Assistant Attorney General Karol V. Mason for the Office of Justice Programs, Principal Deputy Director Bea Hanson for the Office on Violence Against Women (OVW) and Director Ron Davis for the Office of Community Oriented Policing (COPS) made the announcement while attending the Affiliated Tribes of Northwest Indians (ATNI) Annual Convention hosted by the Confederated Tribes of the Umatilla Indian Reservation. ATNI represents 57 northwest tribal governments from Oregon, Washington, Idaho, Northern California, Southeast Alaska, and Western Montana. This year’s announcement includes awards to 22 of the represented tribes at the convention. The awards are made through the department’s Coordinated Tribal Assistance Solicitation (CTAS), a single application for tribal-specific grant programs.

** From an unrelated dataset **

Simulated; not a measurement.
{"formula": "WMo3Te2Se2S4", "space_group": "P3m1", "property": "optical response and colour of a metal", "method": {"name": "r²SCAN+rVV10", "program": "dft", "known_error": "In our tests on 21 metals, its reflectance near 633 nm missed the measured one by 4 percentage points in the median, but by 19 to 28 in copper, TiN and AuAl₂, and in an earlier test by 38 in VN."}, "notes": ["The spectrum is that of independent particles, without local fields or spin–orbit coupling. The free electrons' damping isn't calculated, but taken as 0.1 eV. The transitions between bands are smeared by 0.1 eV, and their lifetimes, which would smooth peaks and dips, are left out.", "A reflectance is a flat surface's at normal incidence, and the colour is that of its mirror reflection in daylight. They and ε are means over polarisations. The film is free-standing and has that mean ε, and the sunlight is AM1.5G. The sphere is far smaller than the wavelength, and a value for a range is a mean over photon energy.", "Local fields would change ε most for light polarised perpendicular to its layers."], "caution": "Some of these results are doubtful; see the notes after them.", "values": {"unscreened_plasma_energy_of_free_electrons_eV": null, "polarisation_of_plasmon_and_onset": "none, as they are those of the mean ε", "lowest_plasmon_eV": null, "interband_onset_eV": 0.97, "reflectance_percent": {"450 nm": 45, "550 nm": 41, "633 nm": 40, "650 nm": 40}, "permittivity_at_633_nm": {"ε1": 17, "ε2": 8.5}, "interband_ε2": {"0.5 eV": 0.02, "0.75 eV": 0.07, "1 eV": 1.5, "1.25 eV": 3.0, "1.5 eV": 4.4, "2 eV": 8.5, "3 eV": 14, "5 eV": 13}, "colour_CIELAB": {"L*": 70, "a*": -1, "b*": -4, "C*": 4}, "sunlight_absorbed_by_an_opaque_piece_percent": 60, "daylight_through_a_10_nm_film_percent": 32, "width_of_hyperbolic_range_eV": 0.0, "absorption_of_a_small_sphere_in_water_um2_per_um3": {"400 to 700 nm": 5.7, "700 to 1350 nm": 0.98}, "mean_interband_ε2_from_800_to_2500_nm": 1.8}, "structure": {"cell": {"a": 3.286, "c": 26.181}, "sites": [["W", "1a", 0, 0, 0], ["Mo", "1a", 0, 0, 0.5088], ["Mo", "1b", "1/3", "2/3", 0.243], ["Mo", "1b", "1/3", "2/3", 0.7654], ["Te", "1b", "1/3", "2/3", 0.4363], ["Te", "1b", "1/3", "2/3", 0.5814], ["Se", "1a", 0, 0, 0.1794], ["Se", "1a", 0, 0, 0.3065], ["S", "1a", 0, 0, 0.7073], ["S", "1a", 0, 0, 0.8235], ["S", "1b", "1/3", "2/3", 0.0583], ["S", "1b", "1/3", "2/3", 0.9417]], "relaxed_in": "r²SCAN+rVV10", "starting_structure": "a calculated one from the Alexandria database"}, "ground_state": {"method": "r²SCAN+rVV10", "program": "dft", "energy_above_hull_meV_per_atom": 58, "magnetic_order": "none"}, "notes_on_the_results": {"notes": ["In this method it is a semimetal, whose few free carriers depend on how the Fermi level is smeared. Their plasma energy comes out about 0.5 eV (0.7 across c and 0.0 along c), which is too rough to count as a value, and the plasmon gets none either.", "Up to 8 eV, the mean ε₂ of the transitions between bands has a local peak of 16 at 2.7 eV. It first reaches 1 at 0.97 eV.", "At 633 nm, by axis, ε is 20 + 12i across c and 13 + 2.3i along c. Depending on the polarisation, it reflects 44% across c and 32% along c, a contrast of 12 points.", "The absorption of a small sphere of it in water has no strong, clear peak between 0.5 and 5 eV, but rises to 34 μm² per μm³ by 5 eV. The sphere's plasmon needs ε₁ near −3.5 and a small ε₂.", "From 6.90 eV to 7.97 eV, ε₁ is negative for one polarisation and positive for another, and that is the widest of several such stretches. But to count as hyperbolic it has to be larger in size than ε₂ in both, and no such range is 0.05 eV wide. Within that stretch it comes nearest at 7.64 eV, where ε is −1.8 + 4.4i across c and 3.3 + 8.4i along c.", "The remaining notes are on the crystal's structure and ground state.", "The crystal's relaxation moved far from the starting structure.", "The ground state's bands, in r²SCAN+rVV10, touch or overlap only slightly, and that functional can close a real gap."]}, "run_times": {"this_property": ["r²SCAN+rVV10 single point with independent-particle optics (12 atoms, 338 k-points, 163 bands, k·p interpolation between the k-points): 38 s on 16 vCPUs (AMD EPYC)."]}}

“This work covers every area of public safety in Indian country, from supporting children and youth to protecting and serving native women to the hiring of tribal police officers to strengthening tribal criminal and juvenile justice systems,” said Assistant Attorney General Mason. “The CTAS programs are not only critical to reversing crime in Indian country but are integral strengthening and sustaining healthy communities.”
The safety of American Indian and Alaska Native women is a top priority of OVW, and a clear priority of the entire Department of Justice. With funding from OVW’s Tribal Governments Program, tribes are able to develop and strengthen the tribal justice system’s response to violence against American Indian and Alaska Native women that meets the specific needs of their tribe. This funding has played a significant role in increasing programs and services available to tribes, and has both improved and increased the effectiveness of services provided by tribal court systems. This coordinated approach allows OVW and its sister grant-making components to consider the totality of a tribal community’s overall public safety needs in making award decisions.

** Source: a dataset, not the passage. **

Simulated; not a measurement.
{"formula": "KNaTe", "space_group": "Pnma", "property": "point defect", "of": {"defect": "K vacancy"}, "method": {"name": "r²SCAN+rVV10 supercell at one k-point, searched from several starting structures in PBEsol, corrected for its size, and set against HSE06's band edges", "program": "VASP 6.6.1, with our DFT code for the band edges and the permittivity, and pydefect 0.10.1 for the correction", "known_error": "This sort of defect wasn't checked systematically, but donors' levels deeper than 0.1 eV were 0.4 eV from measured ones on average, and anion vacancies' 0.6 eV, and localised holes were up to 0.8 eV too deep; formation energies were 0.5 eV off for Schottky and Frenkel pairs, nearly all in halides, and a like calculation of neutral oxygen vacancies was 0.8 eV off."}, "notes": ["The remaining notes are on the crystal's structure and ground state.", "The gap in r²SCAN+rVV10 is typically 20 to 30% too narrow, by our tests.", "With spin–orbit coupling a gap in r²SCAN+rVV10 is usually too narrow, so it needn't be nearer the real one than the gap without."], "caution": "Some of these results are doubtful; see the notes after them.", "values": {"host_band_gap_eV": 2.89, "stable_charges": [0, -1], "further_charges_may_be_stable": true, "transition_levels": [{"charges": "0/-1", "above_valence_band_eV": 0.68, "below_conduction_band_eV": 2.22, "kind": "hole localised at the defect"}], "formation_energy_with_fermi_level_at_valence_band_top_eV": {"0": 0.95, "-1": 1.63}, "formation_energy_with_fermi_level_in_mid_gap_eV": 0.18, "growth_for_these_energies": {"favours_the_defect": "most", "chemical_potentials_from_elements_at_0_K_eV": {"K": -1.88}, "in_equilibrium_with": ["solid Na₂Te from the Materials Project", "solid K₂Te₃ from the Materials Project"]}, "opposite_growth": {"chemical_potentials_from_elements_at_0_K_eV": {"K": 0.0}, "in_equilibrium_with": ["elemental K"], "adds_to_formation_energy_eV": 1.88}, "unpaired_electrons": {"0": 1, "-1": 0}, "capture_of_a_carrier": {"charge_before": 0, "captures": "electron", "zero_phonon_line_eV": 2.22, "relaxation_energy_eV": 0.47, "mean_phonon_energy_meV": 16, "huang_rhys_factor": 29.0, "classical_barrier_to_nonradiative_capture_eV": 1.62, "emission_peak_if_radiative_eV": 1.75, "emission_width_at_300_K_eV": 0.37}}, "structure": {"cell": {"a": 8.491, "b": 5.106, "c": 9.186}, "sites": [["K", "4c", 0.0113, 0.25, 0.1892], ["Na", "4c", 0.1473, 0.25, 0.5747], ["Te", "4c", 0.2767, 0.25, 0.8952]], "relaxed_in": "r²SCAN+rVV10", "starting_structure": "a measured one from the Crystallography Open Database"}, "ground_state": {"method": "r²SCAN+rVV10", "program": "our DFT code", "energy_above_hull_meV_per_atom": 0, "magnetic_order": "none"}, "notes_on_the_results": {"notes": ["Charges from +1 to −1 were calculated, in a supercell of 48 atoms whose images lie 12.5 Å apart. There, at one k-point, VASP relaxed five defect structures with PBEsol, and then, with r²SCAN+rVV10, the best at each charge that the defect held. A relaxation stops, often at its first step in the second functional, once it is predicted to gain under 4 meV more in the first or 8 meV in the second, and that gain is counted. One that runs out of steps may have up to 50 meV left. The size correction (after Kumagai and Oba) uses a static permittivity of 7.4 to 8.1 by axis.", "Aligned by the mean electrostatic potential, HSE06's valence-band top lies 0.27 eV below r²SCAN+rVV10's, and its conduction-band bottom 0.04 eV below r²SCAN+rVV10's, whose gap is 2.66 eV with the supercell's settings. These values leave out spin–orbit coupling, which narrows the ground state's gap by 0.20 eV. Unless it is said below, a deep level stays put while those edges move, so its depth changes by that edge's shift.", "At the level (0/−1) the hole is localised on a pair of Te that were 4.92 Å apart. Its energy is taken from the orbital that it empties, in the distorted cell with that orbital filled, since r²SCAN would spread it out, and moves with the valence-band top from r²SCAN to HSE06. It isn't known whether the defect can turn positive, since no starting structure put a second hole into the first one's distortion.", "At a charge of −1, its 5 nearest Te (at first 3.52 to 3.65 Å away) move about 0.15 Å outwards, and its 6 nearest Na (at first 3.61 to 4.00 Å away) move about 0.2 Å inwards. At a charge of 0 the defect has the localised hole. It is shared by two Te, which close from 4.92 to 4.51 Å and hold 56% and 25% of its orbital.", "At a charge of 0 the defect can capture an electron from the conduction-band bottom, which frees 2.22 eV. The atoms then move, by 4.4 amu^½ Å in mass-weighted distance, and give 0.47 eV to phonons, so the emission peaks at 1.75 eV. Of that relaxation, 0.21 eV is the correction for the cell's size, mostly for the ions' polarisation beyond it. The motion and its forces are only those within the cell. By the forces that set off that motion, the phonons' mean energy is 16 meV, and so the Huang–Rhys factor is 29. That makes the band 0.21 eV wide at half its height in the cold, and 0.37 eV at 300 K. The two states' parabolas cross 1.6 eV up, which is the classical barrier to capture without light. Any error in HSE06's gap passes into these energies. Stiff modes rule the phonons' mean energy, so the Huang–Rhys factor is a lower bound. In our tests in GaN, this method's emission peaks were 0.15 to 0.9 eV too low.", "With the Fermi level less than 1.26 eV below the conduction-band bottom its energy is below zero, so it would form until it had pushed the Fermi level back.", "HSE06 often makes so wide a gap too narrow, by a few tenths of an eV or, in the widest, by over 2 eV, so levels may lie further from one edge or both than is given, and one just inside the true gap may be missed. The edges' error also passes into the formation energies of charged states, and of those with a shallow or localised carrier.", "The remaining notes are on the crystal's structure and ground state.", "An estimate puts this formula's other structure higher. It rests on a stored DFT result in our DFT code's r²SCAN, shifted by a fit to the scale of our DFT code's r²SCAN+rVV10. Only the shift depends on a structure that a learned potential relaxed."]}, "run_times": {"this_property": ["Our DFT code, r²SCAN single point, 2 runs (12 atoms): 6 s (24 k-points) and 15 s (90 k-points) on 4 vCPUs (Intel Xeon).", "Our DFT code, r²SCAN single point with band energies (12 atoms, 24 k-points, bands at 54 k-points): 7 s on 16 vCPUs (Intel Xeon).", "Our DFT code, r²SCAN single point with band energies, 2 runs (12 atoms, bands at 4 k-points): 9 s (24 k-points) and 12 s (54 k-points) on 4 vCPUs (Intel Xeon).", "Our DFT code, HSE06 single point (12 atoms, 45 k-points): 58 s on 16 vCPUs (Intel Xeon).", "Our DFT code, r²SCAN DFPT Γ-point phonons, permittivity and Born charges with their ground state (12 atoms, 54 k-points, 360-point k-mesh for the field's response in a reduced basis): 7.0 min on 16 vCPUs (Intel Xeon).", "pydefect, finite-size charge corrections, 12 runs: 2 to 3 s each on 4 vCPUs (AMD EPYC), summing to 30 s.", "Its runs, timed or not, include those on the perfect crystal, and any on an element, but not those behind its hull of competing phases."]}}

“We know from our work across Indian country and elsewhere, that early intervention that interrupts or deters a pattern of escalating violence is the key to avoiding more serious and deadly violence in the future,” said Principal Deputy Director Hanson. “And it is the key to saving more women’s lives and protecting more children from growing up in a home where violence is the norm.”

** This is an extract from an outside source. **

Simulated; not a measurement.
{"formula": "Co3RuGa4", "space_group": "Pmmm", "property": "electric field gradients and quadrupole couplings", "method": {"name": "r²SCAN", "program": "dft", "known_error": "In our tests on 74 crystals, none a known magnet or with a U, 83 quadrupole couplings lay typically 10% from the measured ones, but small ones can be far off, and in four salts with nearly degenerate d orbitals Fe's Mössbauer splittings were mostly 1.6 to 3 times too large."}, "notes": ["The gradients are for atoms at rest. Vzz is the tensor's principal value of largest size. A coupling is the size of eQVzz/h, for the isotope's tabulated quadrupole moment Q (Stone, IAEA, INDC(NDS)-0833, 2021). A site's number counts its element's sites in the structure's order.", "The gradients are those of the magnetic state, whose order, uneven filling of the orbitals or slight distortion can give a site a gradient or an asymmetry that the structure's symmetry forbids. Where it makes a site's atoms differ, the largest is given. An NQR line leaves out the hyperfine field of that order, which would split it.", "The remaining notes are on the crystal's structure and ground state.", "r²SCAN puts the magnetic metals Cr, Fe and Co too low in energy beside many of their compounds, so one that has been made can seem unstable, most of all where that element is among its competing phases.", "r²SCAN can give a metal moments that are too large, or that the real one lacks, and can choose the wrong order."], "caution": "Some of these results are doubtful; see the notes after them.", "structure": {"cell": {"a": 2.985, "b": 4.046, "c": 8.093}, "sites": [["Co", "1a", 0, 0, 0], ["Co", "2r", 0, 0.5, 0.2406], ["Ru", "1c", 0, 0, 0.5], ["Ga", "1f", 0.5, 0.5, 0], ["Ga", "1h", 0.5, 0.5, 0.5], ["Ga", "2s", 0.5, 0, 0.2437]], "relaxed_in": "r²SCAN", "starting_structure": "a calculated one from the Alexandria database"}, "values": {"sites": {"Co1": {"Vzz_1e21_V_per_m2": 2.81, "asymmetry": 0.05, "isotope": "59Co", "quadrupole_coupling_size_MHz": 28.5, "highest_NQR_line_MHz": 6.11}, "Co2": {"Vzz_1e21_V_per_m2": 1.77, "asymmetry": 0.02, "isotope": "59Co", "quadrupole_coupling_size_MHz": 18.0, "highest_NQR_line_MHz": 3.85}, "Ru": {"Vzz_1e21_V_per_m2": -1.49, "asymmetry": 0.46, "isotope": "101Ru", "quadrupole_coupling_size_MHz": 16.6, "highest_NQR_line_MHz": 4.78}, "Ga1": {"Vzz_1e21_V_per_m2": 2.05, "asymmetry": 0.0, "Vzz_axis": "along b", "isotope": "69Ga", "quadrupole_coupling_size_MHz": 8.47, "highest_NQR_line_MHz": 4.24}, "Ga2": {"Vzz_1e21_V_per_m2": 5.11, "asymmetry": 0.69, "Vzz_axis": "along c", "isotope": "69Ga", "quadrupole_coupling_size_MHz": 21.1, "highest_NQR_line_MHz": 11.4}, "Ga3": {"Vzz_1e21_V_per_m2": 1.95, "asymmetry": 0.3, "Vzz_axis": "along b", "isotope": "69Ga", "quadrupole_coupling_size_MHz": 8.08, "highest_NQR_line_MHz": 4.1}}}, "ground_state": {"method": "r²SCAN", "program": "dft", "energy_above_hull_meV_per_atom": 28, "magnetic_order": "antiferromagnetic"}, "notes_on_the_results": {"notes": ["By Löwdin's projections, Ga1's p orbital along the axis of Vzz holds 0.80 electrons, and the two across it 0.83 each on average; Ga2's p orbital along the axis of Vzz holds 0.74 electrons, and the two across it 0.76 each on average; Ga3's p orbital along the axis of Vzz holds 0.78 electrons, and the two across it 0.79 each on average. These counts move charge from anions to cations, so they compare only between sites with like neighbours, and to about 0.03 electron. In our tests an imbalance of under 0.2 electron followed the gradient poorly.", "At Co1, Co2 and Ru, a coarser mesh of k-points may change the gradient by up to a quarter, or by 0.04 × 10²¹ V/m² where it is small."]}, "run_times": {"this_property": ["r²SCAN single point with electric field gradients, 2 runs (16 atoms, spin-polarised): 52 s (432 k-points) and 80 s (936 k-points) on 16 vCPUs (AMD EPYC).", "r²SCAN single point (16 atoms, 432 k-points, spin-polarised): 58 s on 16 vCPUs (AMD EPYC).", "Together these used 51 vCPU-minutes."]}}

COPS funding through CTAS improves public safety and enhances community policing in federally recognized tribal jurisdictions. These funds will allow tribal jurisdictions to expand the implementation of community policing and meet the most serious needs of law enforcement. With this funding, 21 tribal agencies will be able to hire or re-hire career law enforcement officers and village public safety officers. Funds awarded today may also be used to procure basic equipment and training to assist in the initiation or enhancement of tribal community policing efforts.
“I am pleased that COPS can help tribal jurisdictions hire more officers to help control crime through community policing,” said Director Davis. “These funds also support tribal jurisdictions by covering the costs of basic equipment and training. It’s a comprehensive package of support that delivers much needed help to tribal communities.”
The department developed CTAS through its Office of Community Oriented Policing, Office of Justice Programs and Office on Violence against Women, and administered the first round of consolidated grants in September 2010. Over the past five years, it has awarded over 1,100 grants totaling more than $530 million.
Information about the consolidated solicitation is available at www.justice.gov/tribal/. A fact sheet on CTAS is available at www.justice.gov/tribal/ctas2014/ctas-factsheet.pdf
Today’s announcement is part of the Justice Department’s ongoing initiative to increase engagement, coordination and action on public safety in tribal communities.